View Single Post
Old 01-08-22 | 04:54 PM
  #10  
oldschoolbike
Junior Member
5 Anniversary
 
Joined: Oct 2017
Posts: 181
Likes: 55
From: Ottawa, ON, Canada

Bikes: 1974 PX-10E steep angles, sold, 1977 Witcomb stolen, 1980 Roberts 1 speed, 1987 Cyclops 3 x 6 friction triple crank, 2010 Masi Commuter 1 speed, 2017 Ribble 525 2 x 10 with Ergos

More on left side drive

Left hand BMX freewheels are widely listed on eBay. Presumably there are hubs to match. Here's something else though:

I found a picture, but not the explanation that is (or was) out there somewhere.

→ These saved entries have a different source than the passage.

DFT results

formula  space group  system  theory  result  measured
cubic BaSnO3  Pm-3m  -  vdW-DF-cx  bulk modulus B0 150 GPa  bulk modulus 145.87 GPa (ceramic, 298 K, 95% dense, derived from measured E and G)
cotunnite-type thorium disulfide  -  -  rev-vdW-DF2  V/N 22.2 Å³/atom  volume 22.25 Å³/atom (diffraction)
Th3P4-type La3S4  -  -  r2SCAN0  formation energy from the elements -2.57 eV/atom  formation enthalpy -401 kcal/mol, or -2.48 eV/atom (298 K)
pyrophanite (manganese titanate)  -  -  optB88-vdW  formation energy from the elements -2.68 eV/atom  formation enthalpy -1358 kJ/mol, or -2.815 eV/atom (trigonal, 298 K)
ZnYCsSe3  #63  -  DFT (PBEsol)  V/N 29.1 Å³/atom  volume 29.82 Å³/atom (153 K, diffraction)
pseudo-hollandite Cr5TlSe8  -  -  MS2  magnetization M 0.21 μB/atom  -
NbCuK2S4  #70  structure relaxed with r2SCAN+rVV10  B3LYP  calculated E_gap 3.37 eV  -
BaZnOS (barium zinc oxysulfide)  #63  -  HSE06+D3  calculated Eg (direct) 3.77 eV  -
tetragonal AuCsI3 perovskite  #139  -  HSE06+D3  lattice constant a 8.135 Å; unit-cell parameter c 11.914 Å  a = 8.285, c = 12.085 Å (tetragonal distorted perovskite, single crystal, 298 K, single-crystal X-ray diffraction)
C16 Zr2Ni  I4/mcm  -  vdW-DF3-opt2  V/N 18.0 Å³/atom  volume 18.47 Å³/atom (diffraction)
K3B6O10Br  #160  -  revPBE  lattice constant a 10.290 Å; unit-cell parameter c 9.249 Å  a = 10.115, c = 8.859 Å (single crystal)
C15 Al2Gd  -  -  vdW-DF2  formation energy from the elements -0.51 eV/atom  -
InTiNi2  #225  -  vdW-DF-cx  formation energy from the elements -0.38 eV/atom  formation enthalpy -114 kJ/mol, or -0.295 eV per atom (by high-temperature direct reaction calorimetry)
antifluorite lithium oxide  -  -  r2SCANh  calculated E_gap 6.61 eV  band gap 8.0 eV (single crystal)
Rb4GeP4S12  #15  -  DFT (PBEsol)  V/N 27.4 Å³/atom  volume 27.35 Å³/atom (293 K, diffraction)
pyrochlore Y2Ti2O7  Fd-3m  -  vdW-DF3-opt2  formation energy from the elements -3.58 eV/atom  formation enthalpy -3874 kJ/mol (298 K)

The great Canadian rider and innovator in a conservative time, Jocelyn Lovell, built and rode a track bike with drive on both sides, to give a two-speed automatic for the kilo ride. As near as I can recall and work out again, this is how it worked: The right side had the lower ratio, implemented with a single freewheel snug on the free side of a fixed/free hub. The left side had the higher ratio, and started each run with a threaded cog set loosely on the hub. As the bike was pedalled, the threaded cog would overrun the hub, pushing it outward (thread is “wrong” on the left) until it hit a reverse-threaded (and maybe jambed?) lockring. Then the higher ratio would simply over-run the freewheel, and drive for the rest of the ride would be on the left. The bigger the ratio difference, the shorter the run in low gear. He had to back-pedal the bike to re-set the gears. Implementation would have been reversed and cleaner if he had a left hand threaded hub. I will gladly stand corrected on any of this if somebody knows otherwise.

In several ways, Jocelyn Lovell was Canada’s own Graham Obree.